WORK INSTRUCTIONS
The text about tables and their bracket operator says that it collects the operations "that we have for a table". List all the operations it names there, before it mentions "some auxiliary operations".

TEXT SECTION
____________

It's got a bracket operator
with special insert semantics
and the bracket operator.
This is just reminding you
of stuff you already know.
It's not a bracket operator
for an iterator.
You cannot iterate through
all possible keys for a table.
If you found a way to do that, it would
not be something you would want to do
because typically they'll
be many more possible keys
than there are actual keys in the table.
So the bracket operator is not intended
to be used for that sort of purpose.
But anyway, you've experienced
the fact that it is quite handy.
Tables have unimodal semantics.
That means duplicates
elements are not allowed.
So you insert operations such as insert,
input have sort dual personality.
The key is in the table and what insert
does is overwrite the stored data
with the incoming data.
If the key is not in the table,
then it inserts both the key
and the data as a new pair.
This is exactly so far like when you
did the ordered associative array,
where this is going to differ
is in the ordering part.
Now this reviews some of the
ways we might-- I'm sorry.
This collects the operations
that we have for a table.
Insert, remove, retrieve,
and empty and size
and then we have some auxiliary
operations when it comes
to [inaudible] and they're axioms.
There're axioms associated
with these operations.
For example, if you insert k1, d1,
then retrieve k1, d returns true and d,
your [inaudible] reference
comes back being equal to d1,
the item is stored in the table.
After removing k1, retrieve
returns false.
After insert, empty returns
false and so forth.
Empty returns true if size returns 0.
Axioms for this abstract
data [inaudible].
This is a slide where we kind of look at
possible implementations and really kind
of throw them out as not being quite
what we want but we could, of course,
just like when we made sets, we could've
just said, okay, we'll keep our items
in a list and then we'll look for them
and that'll be our element operator,
what we're looking for is sequential
search and it's horrendously slow.
If we have to do sequential
search, we do it

____________

COLLECTED DATA
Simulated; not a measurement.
{"formula": "La3CuGa10", "space_group": "Pmmm", "property": "optical response and colour of a metal", "method": {"name": "r²SCAN", "program": "dft", "known_error": "In our tests on 21 metals, its reflectance near 633 nm missed the measured one by 4 percentage points in the median, but by 19 to 28 in copper, TiN and AuAl₂, and in an earlier test by 38 in VN."}, "notes": ["The spectrum is that of independent particles, without local fields or spin–orbit coupling. The free electrons' damping isn't calculated, but taken as 0.1 eV. The transitions between bands are smeared by 0.1 eV, and their lifetimes, which would smooth peaks and dips, are left out.", "A reflectance is a flat surface's at normal incidence, and the colour is that of its mirror reflection in daylight. They and ε are means over polarisations. The film is free-standing and has that mean ε, and the sunlight is AM1.5G. The sphere is far smaller than the wavelength, and a value for a range is a mean over photon energy.", "r²SCAN misplaces the f levels of La, so the transitions from or to them are unreliable.", "The lowest plasmon is taken as the first energy at which ε₁ rises through zero with an ε₂ under 2, or under 5 if that zero is sharp. The strongest peak of energy loss can lie far higher. Over 8 eV ε₁ often grazes zero, so the plasmon can be many eV wide, and another zero could have counted. Its energy hasn't been tested against measurement."], "values": {"unscreened_plasma_energy_of_free_electrons_eV": 3.44, "least_unscreened_plasma_energy_over_polarisations_eV": 2.06, "polarisation_of_plasmon_and_onset": "along b", "lowest_plasmon_eV": 13.55, "interband_onset_eV": null, "reflectance_percent": {"450 nm": 57, "550 nm": 57, "633 nm": 58, "650 nm": 58}, "permittivity_at_633_nm": {"ε1": -0.16, "ε2": 26}, "interband_ε2": {"0.5 eV": 44, "0.75 eV": 36, "1 eV": 35, "1.25 eV": 33, "1.5 eV": 32, "2 eV": 25, "3 eV": 18, "5 eV": 8.2}, "plasmonic_quality_−ε1/ε2_at_633_nm": 0.01, "colour_CIELAB": {"L*": 80, "a*": 1, "b*": 0, "C*": 1}, "sunlight_absorbed_by_an_opaque_piece_percent": 41, "daylight_through_a_10_nm_film_percent": 19, "width_of_hyperbolic_range_eV": 0.0, "absorption_of_a_small_sphere_in_water_um2_per_um3": {"400 to 700 nm": 12, "700 to 1350 nm": 4.1}, "mean_interband_ε2_from_800_to_2500_nm": 35}, "structure": {"cell": {"a": 4.329, "b": 4.448, "c": 15.089}, "sites": [["La", "1a", 0, 0, 0], ["La", "2s", 0.5, 0, 0.2526], ["Cu", "1d", 0.5, 0, 0.5], ["Ga", "2q", 0, 0, 0.4144], ["Ga", "2r", 0, 0.5, 0.1601], ["Ga", "2r", 0, 0.5, 0.3222], ["Ga", "2t", 0.5, 0.5, 0.082], ["Ga", "2t", 0.5, 0.5, 0.4158]], "relaxed_in": "r²SCAN", "starting_structure": "a calculated one, made by putting other elements into a structure from the Materials Project or the Crystallography Open Database and relaxing it with the learned potential PET-OMat"}, "ground_state": {"method": "r²SCAN", "program": "dft", "energy_above_hull_meV_per_atom": 3, "magnetic_order": "none"}, "notes_on_the_results": {"notes": ["The free electrons' plasma energy is 3.44 eV (3.9 along a, 4.0 along b and 2.1 along c). The plasmon is given for light polarised along b, where the crystal conducts best. That polarisation's ε₁ first rises through zero at 0.95 eV, but with an ε₂ of 31 that is too damped to count as a plasmon. The lowest zero that is sharp, or has little loss, is the plasmon at 13.55 eV.", "For light polarised along b, the ε₂ of the transitions between bands is already over 1 at 0.3 eV, the lowest energy that is looked at, so no onset is given. A clear window, in which it stays under 1 just above the plasmon, is looked for only where the plasmon lies under 5 eV.", "At 633 nm, by axis, ε is −3.5 + 28i along a, −0.36 + 25i along b and 3.4 + 25i along c. Depending on the polarisation, it reflects 61% along a, 58% along b and 55% along c, a contrast of 6 points.", "The absorption of a small sphere of it in water has no strong, clear peak between 0.5 and 5 eV, but rises to 65 μm² per μm³ by 5 eV. The sphere's plasmon needs ε₁ near −3.5 and a small ε₂.", "From 1.62 eV to 2.82 eV, ε₁ is negative for one polarisation and positive for another, and that is the widest of several such stretches. But to count as hyperbolic it has to be larger in size than ε₂ in both, and no such range is 0.05 eV wide. Within that stretch it comes nearest at 2.28 eV, where ε is −4.2 + 22i along a, −2.6 + 23i along b and 4.3 + 22i along c."]}, "run_times": {"this_property": ["r²SCAN single point with independent-particle optics (14 atoms, 196 k-points, 98-point k-mesh for the optics, 211 bands, k·p interpolation between the k-points): 3.7 min on 4 vCPUs (AMD EPYC)."]}}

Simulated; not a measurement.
{"material": "amorphous Al₁O₀.₆N₀.₆ on InP", "family": "amorphous insulators on silicon, germanium and other cubic channels", "design": {"channel": "InP", "host": "Al", "guest": "Al", "share": 0.5, "nitrogen": 0.5}, "what": "one periodic stack of amorphous Al₁O₀.₆N₀.₆ and InP(001), with two interfaces", "formula": "Al87In48N57O57P40", "method": "A stack is periodic, with two abrupt interfaces on InP(001), and has no native oxide, interlayer, hydrogen or fixed charge. Both of the channel's faces end in In. The insulator has just enough extra anions to take the electrons of the faces' cut bonds. The insulator was melted and quenched between the faces by the learned potential PET-MAD, with every mass set to 25 u, under restraints that keep the channel whole, its back bonds free of anions, the anions apart and the film unpolarised. Then r²SCAN relaxed it for up to about eight steps at one k-point, with the channel's inner planes held, and lined up the two sides by the potentials at their atoms. The insulator's edges are medians over 6 cells of the glass alone, which PET-MAD quenched and r²SCAN relaxed. They are from PBE0 with 1/ε∞ of exact exchange, in one snapshot of PET-MAD's zero-point and 300 K vibrations. The channel's edges are HSE06's at r²SCAN's lattice, with the valence edge raised as spin–orbit coupling raises r²SCAN's. The code is our DFT code, but for the channel's lattice and spin–orbit shift and the glass's ε∞, which are VASP's.", "check_against_measurements": {"summary": "This method failed its check, against internal photoemission from one group on 12 channels and photoemission from seven groups on silicon. Between channels, a change in the insulator's conduction edge over the channel's valence edge was 0.68 eV off (root mean square), where 0.5 was allowed and predicting no change gives 0.70. A change of insulator was 0.69 eV off for electrons, against 0.64, and 0.87 for holes, against 0.92. Without silica, both were about twice as far off as predicting no change. Against internal photoemission, the conduction edges of insulators other than silica lay 0.5 eV too low on silicon, on average, and 0.5 eV too high on germanium. Barriers for holes were 0.7 eV too high on average, and Al₂O₃'s and HfO₂'s on silicon 0.9 to 2.3 eV too high. Nine of the alloy channels weren't compared, SiGe among them. The channel's gap, which the barrier for electrons subtracts, is unchecked, as are the density, the permittivity and the bonds.", "properties": {}}, "caveats": ["The potential feels no long-range field, and it sets where the ions near the interface end up, and so the interface's dipole. Melting eight pairs again in r²SCAN moved their mean barriers by up to 0.7 eV, and the standard errors leave that out.", "A stack has a gap if r²SCAN gives it over 0.3 eV at its one k-point. The others are averaged in, and the mean is unsound if they are the majority.", "By our own rule, a cell is partly crystallised if its cations' strongest Bragg peak is over half a perfect crystal's. Glassy ones have 0.15 to 0.4 of it, and some lie between.", "The hybrid's gaps of these glasses can miss those of real films by about 2 eV either way. Silica's is 9.9 eV against a measured 8.9 (Afanas'ev and Stesmans, 2000)."], "against_photoemission": "This very pair wasn't compared. In the check's Al₂O₃ on InP, the insulator's conduction edge over the channel's valence edge is within 0.1 eV of one group's measured value, and the barrier for holes is 1.08 eV above what follows from that group's gap of the insulator. Nitrogen moves the valence edge, and this design may miss by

____________

SOLUTION TO THIS PROBLEM
The operations are insert, remove, retrieve, empty and size.